Figure 7 – Example game architecture and subsystems
The speaker presented the Cascade project’s framework for rethinking shared state in video game engines. The developer is still tasked with explicitly specifying control flow dependencies. However implicit heap based dynamic data dependencies are recognized at compile time and managed by a runtime system. After determining that C++ is too permissive for the task, project members created Cascade Data Management Language (CDML), a subset C++ forbidding pointers, among other restrictions. If the compiler determines that two tasks may access the same data structure then a dependency is created. However such potential accesses may never actually occur at runtime.
Therefore such overconstraints are refined through the runtime system. Before refinement occurs such tasks cannot be co-scheduled to run in parallel. If a specific variable input to a consumer task is part of its read constraint set and has not been modified then it can be compared to another task’s read set and if the two runtime values are distinct then there is no actual runtime dependency and the tasks can be scheduled to run simultaneously. Thus refinement determines the precise data constraints at runtime. Note there is no speculation performed at any point, for this is unlike software transactional memory, and all actual dependencies are respected at runtime by the system.
Figure 8 – Animation test for Cascade framework
The Cascade framework was evaluated on a 2-socket, 4-core Intel Xeon system (8 cores total) with a character animation library where characters are represented by a hierarchy of bones.

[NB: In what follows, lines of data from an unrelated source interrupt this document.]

{"compound": "Ta in place of one Mo atom 2.3 Å below the stepped Mo(321) surface", "method": "r2SCAN+rVV10 on rescaled rev-vdW-DF2 geometries", "remark": "the same calculation in rev-vdW-DF2 missed its lab check on pure metals", "substitution energy (Ta taken from solid Ta, Mo returned to solid Mo) [eV]": -0.56, "segregation energy (from the like site 4.0 Å deep, negative if this site is favored) [eV]": -0.02}
{"compound": "Br substituting for one Al atom at a depth of 2.2 Å in Al/Ir-terminated IrAl(110)", "method": "rev-vdW-DF2", "remark": "this method missed its lab check on pure metals", "substitution energy (Br taken from gaseous HBr minus ½ H2, Al returned to solid Al) [eV]": 6.00, "segregation energy (from the like site 4.4 Å deep, negative if this site is favored) [eV]": -0.90}
{"compound": "O in place of one Cu atom 3.6 Å below the Cu(100) surface", "system": "O relaxes off the site", "method": "rev-vdW-DF2", "remark": "this method missed its lab check on pure metals", "substitution energy (O taken from gaseous H2O minus H2, Cu returned to solid Cu) [eV]": 2.61, "segregation energy (from the like site 5.4 Å deep, negative if this site is favored) [eV]": 0.06}
{"compound": "Al substituting for one Co atom at a depth of 4.3 Å in Co/Si-terminated CoSi(100)", "method": "r2SCAN+rVV10 on rescaled rev-vdW-DF2 geometries", "remark": "the same calculation in rev-vdW-DF2 missed its lab check on pure metals; the slab may have a lower magnetic state; the clean slab may be magnetic", "substitution energy (Al taken from solid Al, Co returned to ferromagnetic solid Co) [eV]": 1.59}
{"compound": "B substituted for one Mo atom 4.6 Å beneath the Mo/Si-terminated tetragonal MoSi2(110) surface", "system": "B relaxes off the site", "method": "r2SCAN+rVV10 on rescaled rev-vdW-DF2 geometries", "remark": "the same calculation in rev-vdW-DF2 missed its lab check on pure metals; metastable, as the impurity lies lower away from the site", "substitution energy (B taken from gaseous BH3 minus 3/2 H2, Mo returned to solid Mo) [eV]": 4.75}
{"compound": "Ga-substituted Pt(111) (one host atom replaced in the top layer)", "method": "rev-vdW-DF2", "remark": "this method missed its lab check on pure metals", "substitution energy (Ga taken from gaseous GaH3 minus 3/2 H2, Pt returned to solid Pt) [eV]": -3.31, "segregation energy (from the like site 4.6 Å deep, negative if this site is favored) [eV]": -0.15}
{"compound": "stepped Ir(211) with one Ir atom at a depth of 2.2 Å replaced by Ti", "method": "BEEF-vdW on rescaled rev-vdW-DF2 geometries", "remark": "the same calculation in rev-vdW-DF2 missed its lab check on pure metals", "substitution energy (Ti taken from solid Ti, Ir returned to solid Ir) [eV]": -2.93, "segregation energy (from the like site 4.6 Å deep, negative if this site is favored) [eV]": -0.50}
{"compound": "P substituting for one Al atom at a depth of 2.1 Å in Al/Ru-terminated RuAl(110)", "method": "rev-vdW-DF2", "remark": "this method missed its lab check on pure metals", "substitution energy (P taken from gaseous PH3 minus 3/2 H2, Al returned to solid Al) [eV]": -0.49, "segregation energy (from the like site 4.2 Å deep, negative if this site is favored) [eV]": -0.03}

Animations on a character model are blended together, but applying them concurrently may cause conflicts. Fine-grained parallel Cascade implementations were compared to a baseline “restricted” to very coarse grained parallelism at the level of entire character models. Preliminary results processing four character models with eight animations ranged from comparable runtime (parallel tasks are “partitioned” to cores thus increasing locality and decreasing scheduling overhead) to four times slower performance (unrestricted parallelism – “signatures”) than the baseline.
Figure 9 – Animation evaluation for Cascade framework
Such results are for the most part due to a surfeit of fine-grained parallelism. When it rains it pours and the significant scheduling overhead from coordinating so many miniscule tasks to run on eight cores vastly outweighs any potential benefit from running the tasks in parallel. The results motivate the need to match the granularity to the workload running on a given system.